Task to complete = According to the document on Ocean assets and the DID/DDO specification, who is able to modify the DDO?

--- Text for analysis ---

This document describes how Ocean assets follow the DID/DDO specification, such that Ocean assets can inherit DID/DDO benefits and enhance interoperability. DIDs and DDOs follow the [specification defined by the World Wide Web Consortium (W3C)](https://w3c-ccg.github.io/did-spec/).
Decentralized identifiers (DIDs) are a type of identifier that enable verifiable, decentralized digital identity. Each DID is associated with a unique entity, and DIDs may represent humans, objects, and more.
An _asset_ in Ocean represents a downloadable file, compute service, or similar. Each asset is a _resource_ under the control of a _publisher_. The Ocean network itself does _not_ store the actual resource (e.g. files).
An _asset_ has a DID and DDO. The DDO should include [metadata](did-ddo.md#metadata) about the asset, and define access in at least one [service](did-ddo.md#services). Only _owners_ or _delegated users_ can modify the DDO.

--- Provided data ---

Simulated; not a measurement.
{"formula": "AgFeF4", "space_group": "Pmna", "property": "phonon spectrum", "method": {"name": "harmonic phonons by finite displacements in r²SCAN+U", "program": "Our DFT code for the forces and phonopy 4.13 for the interpolation, with our own scripts for the force constants and sums", "known_error": "In our tests of r²SCAN, 11 of 136 crystals with a measured structure had an imaginary mode, and in 7 crystals whose lowest mode was at 20i to 73i cm⁻¹, VASP's lay within 9 cm⁻¹ of it."}, "notes": ["The force constants are from frozen waves at 8 distinct wavevectors, on a superlattice that is at least 10 Å across.", "The LO–TO splitting is from Born charges and ε∞ found by perturbation theory in our DFT code with PBEsol+U, on the crystal as relaxed in PBEsol+U, with a U of 3.5 eV on Fe, so the longitudinal modes and the highest frequency are less sure than the rest.", "The optical frequencies at Γ are without the shift of the longitudinal modes.", "The zone's boundary is listed only where a wave doubles the cell.", "The dispersion's lines are in the reciprocal axes of the conventional cell, and run from Γ up to the wave that doubles the primitive cell. A point with * is interpolated, which is least sure for the lowest branches, and can make a real mode imaginary. At ζ = 0 the longitudinal modes have their shift for that direction.", "A negative frequency is an imaginary one.", "Wavevectors q are in the reciprocal axes of the conventional cell.", "The remaining notes are on the crystal's structure and ground state.", "In our tests on five chlorides and bromides, the gap in r²SCAN with a U was up to 1.5 eV too narrow. We have tested no fluoride, whose gap may be several eV too narrow.", "r²SCAN+U can choose the wrong magnetic order, or give one to a crystal that really has none."], "caution": "Some of these results are doubtful; see the notes after them.", "structure": {"cell": {"a": 5.394, "b": 5.821, "c": 5.167}, "sites": [["Ag", "2a", 0, 0, 0], ["Fe", "2c", 0.5, 0.5, 0], ["F", "4g", 0.25, 0.3941, 0.25], ["F", "4h", 0, 0.2029, 0.6435]], "relaxed_in": "r²SCAN+U (U = 2.5 eV on Fe)", "starting_structure": "a calculated one from the Open Quantum Materials Database"}, "values": {"has_imaginary_modes": true, "most_imaginary_frequency_cm-1": -62, "most_imaginary_at": "Γ", "highest_frequency_cm-1": 625, "optical_frequencies_at_gamma_cm-1": [-62, -51, 9, 33, 44, 99, 99, 118, 123, 124, 130, 169, 172, 178, 204, 209, 224, 230, 265, 270, 282, 284, 295, 349, 379, 412, 426, 454, 484, 515, 538, 553, 591], "highest_longitudinal_frequency_at_gamma_cm-1": 624, "frequencies_at_zone_boundary_cm-1": {"q = (0, 1/2, 0)": [-61, -46, -29, 15, 31, 53, 75, 93, 94, 94, 103, 130, 140, 151, 157, 178, 187, 206, 213, 219, 228, 258, 261, 264, 271, 293, 349, 388, 412, 438, 454, 486, 530, 538, 596, 625], "q = (0, 0, 1/2)": [-28, -28, 32, 32, 61, 61, 77, 77, 94, 94, 110, 110, 134, 134, 174, 174, 218, 218, 238, 238, 254, 254, 273, 273, 275, 275, 333, 333, 438, 438, 463, 463, 550, 550, 598, 598], "q = (0, 1/2, 1/2)": [-28, -28, 30, 30, 68, 68, 78, 78, 90, 90, 94, 94, 131, 131, 170, 170, 204, 204, 238, 238, 272, 272, 273, 273, 281, 281, 340, 340, 438, 438, 447, 447, 561, 561, 591, 591], "q = (1/2, 1/2, 1/2)": [-16, -16, 28, 28, 45, 45, 100, 100, 124, 124, 134, 134, 135, 135, 153, 153, 158, 158, 193, 193, 254, 254, 286, 286, 302, 302, 375, 375, 429, 429, 469, 469, 557, 557, 563, 563], "q = (1/2, 1/2, 0)": [-9, -9, 34, 34, 72, 72, 79, 79, 113, 113, 123, 123, 164, 164, 188, 188, 194, 194, 230, 230, 242, 242, 267, 267, 290, 290, 318, 318, 449, 449, 454, 454, 562, 562, 588, 588], "q = (1/2, 0, 1/2)": [-6, -6, 41, 41, 66, 66, 96, 96, 98, 98, 128, 128, 145, 145, 158, 158, 170, 170, 229, 229, 232, 232, 268, 268, 291, 291, 378, 378, 443, 443, 467, 467, 546, 546, 568, 568], "q = (1/2, 0, 0)": [20, 20, 25, 25, 44, 44, 77, 77, 99, 99, 140, 140, 158, 158, 181, 181, 193, 193, 228, 228, 266, 266, 272, 272, 293, 293, 321, 321, 453, 453, 461, 461, 544, 544, 585, 585]}, "dispersion_cm-1": {"(ζ, 0, 0)": {"ζ = 0": [-62, 0, 0, 0, 9, 23, 33, 44, 99, 107, 118, 123, 124, 129, 169, 172, 204, 209, 224, 230, 242, 265, 270, 282, 284, 295, 349, 379, 412, 426, 484, 515, 538, 544, 553, 591], "ζ = 1/4*": [-33, 15, 20, 30, 30, 48, 51, 84, 89, 95, 118, 137, 139, 156, 162, 172, 199, 209, 223, 230, 259, 263, 268, 280, 285, 292, 330, 358, 427, 438, 475, 491, 539, 550, 565, 591], "ζ = 1/2": [20, 20, 25, 25, 44, 44, 77, 77, 99, 99, 140, 140, 158, 158, 181, 181, 193, 193, 228, 228, 266, 266, 272, 272, 293, 293, 321, 321, 453, 453, 461, 461, 544, 544, 585, 585]}, "(0, ζ, 0)": {"ζ = 0": [-62, -51, 0, 0, 0, 9, 33, 59, 99, 117, 118, 123, 124, 129, 169, 172, 178, 204, 209, 224, 231, 265, 270, 282, 284, 295, 349, 395, 412, 426, 454, 484, 515, 538, 591, 624], "ζ = 1/4*": [-61, -49, -19, 12, 30, 47, 48, 75, 96, 106, 112, 128, 133, 134, 164, 178, 178, 205, 213, 221, 232, 264, 268, 271, 275, 292, 349, 391, 412, 433, 454, 485, 528, 534, 594, 624], "ζ = 1/2": [-61, -46, -29, 15, 31, 53, 75, 93, 94, 94, 103, 130, 140, 151, 157, 178, 187, 206, 213, 219, 228, 258, 261, 264, 271, 293, 349, 388, 412, 438, 454, 486, 530, 538, 596, 625]}, "(0, 0, ζ)": {"ζ = 0": [-62, -51, 0, 0, 0, 9, 38, 44, 99, 99, 119, 124, 125, 129, 169, 172, 178, 209, 224, 230, 241, 265, 270, 284, 295, 295, 349, 379, 412, 426, 454, 515, 523, 553, 591, 591], "ζ = 1/4*": [-40, -26, 15, 31, 35, 56, 58, 85, 88, 91, 95, 112, 129, 131, 160, 187, 203, 211, 230, 239, 252, 256, 262, 266, 284, 312, 324, 365, 422, 438, 450, 489, 544, 550, 592, 596], "ζ = 1/2": [-28, -28, 32, 32, 61, 61, 77, 77, 94, 94, 110, 110, 134, 134, 174, 174, 218, 218, 238, 238, 254, 254, 273, 273, 275, 275, 333, 333, 438, 438, 463, 463, 550, 550, 598, 598]}}, "density_of_states": {"bin_width_cm-1": 40, "percent_of_modes": [7, 8, 10, 11, 7, 8, 10, 7, 3, 2, 3, 7, 0, 5, 6, 0], "percent_imaginary": 4.6}, "mean_frequency_cm-1": null, "zero_point_energy_meV_per_atom": null, "vibrational_entropy_J_per_K_mol_atoms": null, "isochoric_heat_capacity_J_per_K_mol_atoms": null}, "ground_state": {"method": "r²SCAN+U", "program": "our DFT code", "energy_above_hull_meV_per_atom": 28, "magnetic_order": "antiferromagnetic"}, "notes_on_the_results": {"notes": ["There are imaginary modes at 7 of the 8 wavevectors that were calculated. The lowest calculated mode is 62i cm⁻¹ at Γ. It has 100% of its kinetic energy on F. F moves furthest. So the crystal would distort at 0 K, unless zero-point motion prevents it. Heat can make such a structure stable, which harmonic phonons can't show.", "The sums over the modes don't count as values, since they need every mode to be real. With every imaginary mode, which is 4.6% of all, taken as a real one of the same size, the sums over the zone give a mean frequency of 241 cm⁻¹, a zero-point energy of 44.7 meV per atom, and at 298 K an entropy of 32.2 and a heat capacity of 21.6 J/(K·mol of atoms). The lowest gap in the spectrum runs from 395 to 412 cm⁻¹.", "The forces are those of its calculated antiferromagnetic order at 0 K."]}, "run_times": {"this_property": ["Our DFT code, r²SCAN+U single point, 56 runs (spin-polarised): from 7 s (12 atoms, 192 k-points) to 80 s (24 atoms, 96 k-points) on 16 vCPUs, summing to 32 min.", "Our DFT code, PBEsol+U single point, 2 runs (12 atoms, spin-polarised): 16 s (54 k-points) and 43 s (240 k-points) on 4 vCPUs (Intel Xeon).", "Our DFT code, PBEsol+U relaxation (12 atoms, 54 k-points, spin-polarised, 6 steps): 27 s on 4 vCPUs (Intel Xeon).", "Our DFT code, PBEsol+U single point with band energies, 2 runs (12 atoms, 240 k-points, spin-polarised): 5 s (bands at 36 k-points) and 6 s (bands at 127 k-points) on 16 vCPUs (AMD EPYC).", "Our DFT code, PBEsol+U DFPT permittivity and Born charges with their ground state (12 atoms, 150 k-points, further k-points of its own for the field's response, spin-polarised): 19 s on 16 vCPUs (AMD EPYC).", "phonopy, phonon spectrum and thermal properties from given force constants (12 atoms): 3 s on 4 vCPUs (AMD EPYC).", "phonopy, phonon density of states from given force constants (12 atoms): 2 s on 4 vCPUs (AMD EPYC).", "phonopy, phonon dispersion from given force constants (12 atoms): 2 s on 4 vCPUs (AMD EPYC).", "Together these used 8.8 vCPU-hours."]}}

are averaged in, and the mean is unsound if they are the majority.", "The learned potential treated Dy as Y. DFT has Dy with its 4f shell in the core, so the edges leave out any 4f levels.", "By our own rule, a cell is partly crystallised if its cations' strongest Bragg peak is over half a perfect crystal's. Glassy ones have 0.15 to 0.4 of it, and some lie between.", "The hybrid's gaps of these glasses can miss those of real films by about 2 eV either way. Silica's is 9.9 eV against a measured 8.9 (Afanas'ev and Stesmans, 2000)."], "this_stack": {"electron_barrier_ev": 2.707, "hole_barrier_ev": 2.084, "r2scan_gap_at_one_k_point_ev": 1.833}, "mean_of_all_stacks": {"electron_barrier_ev": 2.626, "hole_barrier_ev": 2.166, "percent_with_a_gap": 100.0}, "partly_crystallised": false, "strongest_bragg_peak_of_the_cations": 0.265, "mean_atom_of_the_channel_faces": {"bonds_to_insulator_anions": 2.312, "bonds_to_insulator_cations": 0.0, "bonds_along_the_face": 0.0, "share_with_under_four_bonds": 0.0}, "largest_force_left_ev_angstrom": 0.189, "quench_ps": 13.8, "structure_from_learned_potential": {"lattice_angstrom": [[11.81, 0.0, 0.0], [0.0, 11.81, 0.0], [0.0, 0.0, 32.862]], "sites_fractional": [["In", 0.0044, 0.9798, 0.4531], ["In", 0.2581, 0.2439, 0.4509], ["In", 0.0289, 0.5224, 0.4459], ["In", 0.247, 0.7334, 0.4525], ["In", 0.5428, 0.0459, 0.4538], ["In", 0.7555, 0.2638, 0.4451], ["In", 0.4674, 0.4652, 0.4471], ["In", 0.7685, 0.7712, 0.4565], ["P", 0.133, 0.3702, 0.4042], ["P", 0.385, 0.1242, 0.406], ["P", 0.1336, 0.8687, 0.4062], ["P", 0.3796, 0.6235, 0.4058], ["P", 0.6181, 0.3733, 0.4007], ["P", 0.8887, 0.125, 0.4082], ["P", 0.6306, 0.8833, 0.4109], ["P", 0.8766, 0.6316, 0.4079], ["In", 0.0032, 0.251, 0.3598], ["In", 0.2535, 0.0006, 0.3605], ["In", 0.0002, 0.751, 0.3598], ["In", 0.2523, 0.5005, 0.3593], ["In", 0.498, 0.2481, 0.3571], ["In", 0.7554, 0.0037, 0.3617], ["In", 0.5059, 0.7552, 0.3619], ["In", 0.7515, 0.5037, 0.3608], ["P", 0.125, 0.125, 0.3145], ["P", 0.375, 0.375, 0.3145], ["P", 0.125, 0.625, 0.3145], ["P", 0.375, 0.875, 0.3145], ["P", 0.625, 0.125, 0.3145], ["P", 0.875, 0.375, 0.3145], ["P", 0.625, 0.625, 0.3145], ["P", 0.875, 0.875, 0.3145], ["In", 0.0, 0.0, 0.2695], ["In", 0.25, 0.25, 0.2695], ["In", 0.0, 0.5, 0.2695], ["In", 0.25, 0.75, 0.2695], ["In", 0.5, 0.0, 0.2695], ["In", 0.75, 0.25, 0.2695], ["In", 0.5, 0.5, 0.2695], ["In", 0.75, 0.75, 0.2695], ["P", 0.125, 0.375, 0.2246], ["P", 0.375, 0.125, 0.2246], ["P", 0.125, 0.875, 0.2246], ["P", 0.375, 0.625, 0.2246], ["P", 0.625, 0.375, 0.2246], ["P", 0.875, 0.125, 0.2246], ["P", 0.625, 0.875, 0.2246], ["P", 0.875, 0.625, 0.2246], ["In", 0.0, 0.25, 0.1797], ["In", 0.25, 0.0, 0.1797], ["In", 0.0, 0.75, 0.1797], ["In", 0.25, 0.5, 0.1797], ["In", 0.5, 0.25, 0.1797], ["In", 0.75, 0.0, 0.1797], ["In", 0.5, 0.75, 0.1797], ["In", 0.75, 0.5, 0.1797], ["P", 0.125, 0.125, 0.1348], ["P", 0.375, 0.375, 0.1348], ["P", 0.125, 0.625, 0.1348], ["P", 0.375, 0.875, 0.1348], ["P", 0.625, 0.125, 0.1348], ["P", 0.875, 0.375, 0.1348], ["P", 0.625, 0.625, 0.1348], ["P", 0.875, 0.875, 0.1348], ["In", 0.0052, 0.9976, 0.0875], ["In", 0.254, 0.2442, 0.0904], ["In", 0.9998, 0.5004, 0.0901], ["In", 0.2434, 0.755, 0.0873], ["In", 0.5011, 0.9985, 0.0906], ["In", 0.7567, 0.2464, 0.0874], ["In", 0.4984, 0.499, 0.0898], ["In", 0.751, 0.7516, 0.0913], ["P", 0.1198, 0.3646, 0.044], ["P", 0.3726, 0.1136, 0.0457], ["P", 0.1425, 0.8941, 0.0394], ["P", 0.3654, 0.6171, 0.0436], ["P", 0.6257, 0.3748, 0.0457], ["P", 0.8827, 0.1198, 0.0386], ["P", 0.631, 0.8768, 0.0458], ["P", 0.8819, 0.6362, 0.044], ["In", 0.0412, 0.2116, 0.9941], ["In", 0.2988, 0.0087, 0.9779], ["In", 0.9946, 0.7852, 0.0014], ["In", 0.2715, 0.4592, 0.0009], ["In", 0.5057, 0.2306, 0.0035], ["In", 0.7491, 0.9922, 0.9943], ["In", 0.5026, 0.7485, 0.0052], ["In", 0.7266, 0.5312, 0.0076], ["Dy", 0.8673, 0.8355, 0.6481], ["O", 0.8882, 0.8773, 0.4823], ["Si", 0.6222, 0.229, 0.7658], ["O", 0.4942, 0.2893, 0.7593], ["O", 0.9004, 0.7955, 0.8496], ["Dy", 0.8093, 0.1383, 0.8372], ["O", 0.208, 0.2701, 0.7766], ["O", 0.4445, 0.0624, 0.507], ["Dy", 0.2243, 0.0948, 0.7912], ["Dy", 0.816, 0.398, 0.7935], ["O", 0.1974, 0.6939, 0.633], ["Dy", 0.1065, 0.0495, 0.8978], ["O", 0.0939, 0.1336, 0.6105], ["Dy", 0.7728, 0.5411, 0.8947], ["Dy", 0.0625, 0.334, 0.7392], ["O", 0.1484, 0.4901, 0.8464], ["O", 0.757, 0.1418, 0.6742], ["O", 0.7319, 0.9368, 0.705], ["Dy", 0.679, 0.3208, 0.6317], ["O", 0.6688, 0.249, 0.8123], ["O", 0.8925, 0.2399, 0.5153], ["O", 0.9229, 0.2416, 0.7791], ["O", 0.3657, 0.5633, 0.6372], ["O", 0.6959, 0.4981, 0.6633], ["O", 0.2062, 0.1583, 0.5015], ["Dy", 0.9565, 0.8685, 0.5472], ["Dy", 0.3224, 0.4182, 0.7687], ["O", 0.662, 0.6278, 0.724], ["O", 0.6468, 0.3751, 0.9089], ["Dy", 0.4057, 0.9181, 0.646], ["O", 0.4962, 0.1655, 0.8656], ["O", 0.4309, 0.7224, 0.8414], ["O", 0.849, 0.5913, 0.829], ["O", 0.3982, 0.4005, 0.8907], ["Si", 0.1943, 0.7262, 0.7697], ["O", 0.5981, 0.6185, 0.9767], ["O", 0.9727, 0.2948, 0.9425], ["O", 0.5536, 0.6462, 0.5605], ["Dy", 0.9618, 0.6505, 0.7402], ["O", 0.3928, 0.6378, 0.9243], ["Dy", 0.38, 0.7308, 0.5536], ["O", 0.2049, 0.7191, 0.8775], ["O", 0.3878, 0.0252, 0.814], ["O", 0.5869, 0.5651, 0.8786], ["O", 0.2757, 0.6216, 0.7797], ["O", 0.0887, 0.6677, 0.9663], ["O", 0.4706, 0.7915, 0.6078], ["Dy", 0.5264, 0.6362, 0.7881], ["Dy", 0.7829, 0.2735, 0.9329], ["Dy", 0.2048, 0.2915, 0.6191], ["O", 0.6762, 0.7544, 0.8213], ["Si", 0.8935, 0.3803, 0.5137], ["O", 0.342, 0.375, 0.483], ["Dy", 0.5501, 0.374, 0.847], ["O", 0.8424, 0.4491, 0.5513], ["Dy", 0.3247, 0.5672, 0.8622], ["O", 0.5497, 0.0353, 0.6646], ["Dy", 0.7507, 0.1272, 0.5441], ["Dy", 0.9921, 0.9234, 0.8067], ["Si", 0.7258, 0.6293, 0.6806], ["O", 0.7943, 0.2237, 0.5965], ["Dy", 0.2508, 0.7465, 0.9431], ["O", 0.5552, 0.4523, 0.4995], ["O", 0.716, 0.7109, 0.5106], ["O", 0.3577, 0.9985, 0.7238], ["O", 0.1806, 0.4165, 0.9461], ["Dy", 0.8228, 0.8931, 0.9056], ["O", 0.6271, 0.0156, 0.8264], ["O", 0.8637, 0.3261, 0.8606], ["O", 0.9053, 0.0369, 0.564], ["O", 0.2747, 0.8416, 0.7733], ["O", 0.838, 0.0118, 0.7858], ["Dy", 0.5074, 0.4906, 0.9363], ["O", 0.1654, 0.1282, 0.961], ["O", 0.6567, 0.1614, 0.9757], ["Dy", 0.3124, 0.8694, 0.8517], ["O", 0.2167, 0.9138, 0.6491], ["Dy", 0.5736, 0.0734, 0.9218], ["O", 0.8176, 0.4683, 0.9584], ["O", 0.1572, 0.9758, 0.8376], ["O", 0.9451, 0.4779, 0.754], ["O", 0.0862, 0.9744, 0.5113], ["O", 0.1697, 0.2124, 0.8777], ["O", 0.8048, 0.4104, 0.476], ["O", 0.407, 0.3658, 0.9762], ["Dy", 0.884, 0.1101, 0.7297], ["O", 0.3248, 0.3543, 0.5733], ["O", 0.1589, 0.6013, 0.4789], ["O", 0.8588, 0.6694, 0.6848], ["O", 0.1645, 0.4722, 0.6295], ["O", 0.738, 0.9635, 0.6267], ["O", 0.0808, 0.7412, 0.7975], ["O", 0.8313, 0.7887, 0.5844], ["Si", 0.1662, 0.8236, 0.6167], ["Dy", 0.1972, 0.4387, 0.5282], ["Dy", 0.2712, 0.9841, 0.5251], ["O", 0.0829, 0.0336, 0.754], ["Si", 0.2429, 0.5711, 0.6138], ["O", 0.7497, 0.72, 0.9035], ["O", 0.4279, 0.4861, 0.8163], ["O", 0.5393, 0.3123, 0.6738], ["Dy", 0.14, 0.0576, 0.6849], ["O", 0.6166, 0.9719, 0.5474], ["O", 0.438, 0.5318, 0.7309], ["Si", 0.6883, 0.021, 0.6686], ["O", 0.6746, 0.7078, 0.6438], ["O", 0.664, 0.9215, 0.9411], ["Dy", 0.0509, 0.1612, 0.5425], ["O", 0.1995, 0.4552, 0.7215], ["O", 0.2836, 0.1793, 0.6718], ["O", 0.0187, 0.4234, 0.4982], ["O", 0.4137, 0.1342, 0.9515], ["O", 0.6649, 0.1497, 0.4806], ["Dy", 0.0474, 0.6408, 0.8565], ["O", 0.0124, 0.2096, 0.6919], ["O", 0.5006, 0.837, 0.7628], ["O", 0.3734, 0.787, 0.7002], ["O", 0.9709, 0.525, 0.9006], ["O", 0.1381, 0.7085, 0.7247], ["O", 0.4015, 0.0112, 0.58], ["Dy", 0.5682, 0.747, 0.8876], ["O", 0.2311, 0.8425, 0.5733], ["Dy", 0.4524, 0.1679, 0.7008], ["O", 0.8521, 0.7683, 0.7745], ["O", 0.0325, 0.8353, 0.6104], ["O", 0.3346, 0.8231, 0.4976], ["O", 0.6434, 0.4797, 0.7926], ["Dy", 0.9143, 0.1171, 0.6293], ["O", 0.958, 0.9855, 0.6758], ["Dy", 0.657, 0.8077, 0.577], ["O", 0.234, 0.9249, 0.9198], ["Dy", 0.5418, 0.5801, 0.6211], ["Dy", 0.0087, 0.4945, 0.9623], ["Dy", 0.6716, 0.921, 0.7693], ["O", 0.7165, 0.3031, 0.7403], ["O", 0.5615, 0.1768, 0.5649], ["O", 0.7497, 0.1163, 0.8999], ["Dy", 0.0468, 0.3561, 0.8768], ["O", 0.1032, 0.3219, 0.5633], ["O", 0.2622, 0.5888, 0.5651], ["Si", 0.383, 0.869, 0.74], ["Si", 0.8116, 0.7233, 0.8197], ["Dy", 0.4766, 0.3341, 0.5428], ["O", 0.3837, 0.8487, 0.9762], ["Si", 0.5066, 0.0545, 0.5524], ["Dy", 0.289, 0.6069, 0.6993], ["O", 0.4789, 0.9422, 0.8784], ["O", 0.6072, 0.1031, 0.7481], ["Si", 0.4994, 0.0433, 0.842], ["O", 0.9002, 0.899, 0.9655], ["Dy", 0.5958, 0.4412, 0.7222], ["Dy", 0.6908, 0.5358, 0.5295], ["O", 0.9419, 0.0168, 0.867], ["O", 0.5935, 0.4266, 0.5856], ["Dy", 0.3031, 0.2712, 0.9227]]}, "structure_after_r2scan": {"lattice_angstrom": [[11.81, 0.0, 0.0], [0.0, 11.81, 0.0], [0.0, 0.0, 32.862]], "sites_fractional": [["In", 0.9922, 0.9748, 0.4541], ["In", 0.2525, 0.2402, 0.4528], ["In", 0.0234, 0.5191, 0.4455], ["In", 0.2394, 0.729, 0.4519], ["In", 0.5323, 0.0422, 0.4532], ["In", 0.7472, 0.2637, 0.4461], ["In", 0.4603, 0.4592, 0.4481], ["In", 0.7588, 0.7663, 0.4567], ["P", 0.1302, 0.3687, 0.4046], ["P", 0.3785, 0.124, 0.4056], ["P", 0.1271, 0.8688, 0.4069], ["P", 0.3775, 0.6216, 0.4065], ["P", 0.6126, 0.373, 0.4008], ["P", 0.8835, 0.1251, 0.4095], ["P", 0.6259, 0.8823, 0.4104], ["P", 0.8716, 0.6298, 0.408], ["In", 0.0006, 0.2486, 0.3602], ["In", 0.2499, 0.998, 0.3607], ["In", 0.9974, 0.7488, 0.3602], ["In", 0.2508, 0.4987, 0.3597], ["In", 0.4955, 0.246, 0.3571], ["In", 0.7533, 0.0025, 0.3621], ["In", 0.5038, 0.7531, 0.362], ["In", 0.749, 0.5011, 0.3608], ["P", 0.125, 0.125, 0.3145], ["P", 0.375, 0.375, 0.3145], ["P", 0.125, 0.625, 0.3145], ["P", 0.375, 0.875, 0.3145], ["P", 0.625, 0.125, 0.3145], ["P", 0.875, 0.375, 0.3145], ["P", 0.625, 0.625, 0.3145],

---

Reply = Only owners or delegated users can modify the DDO.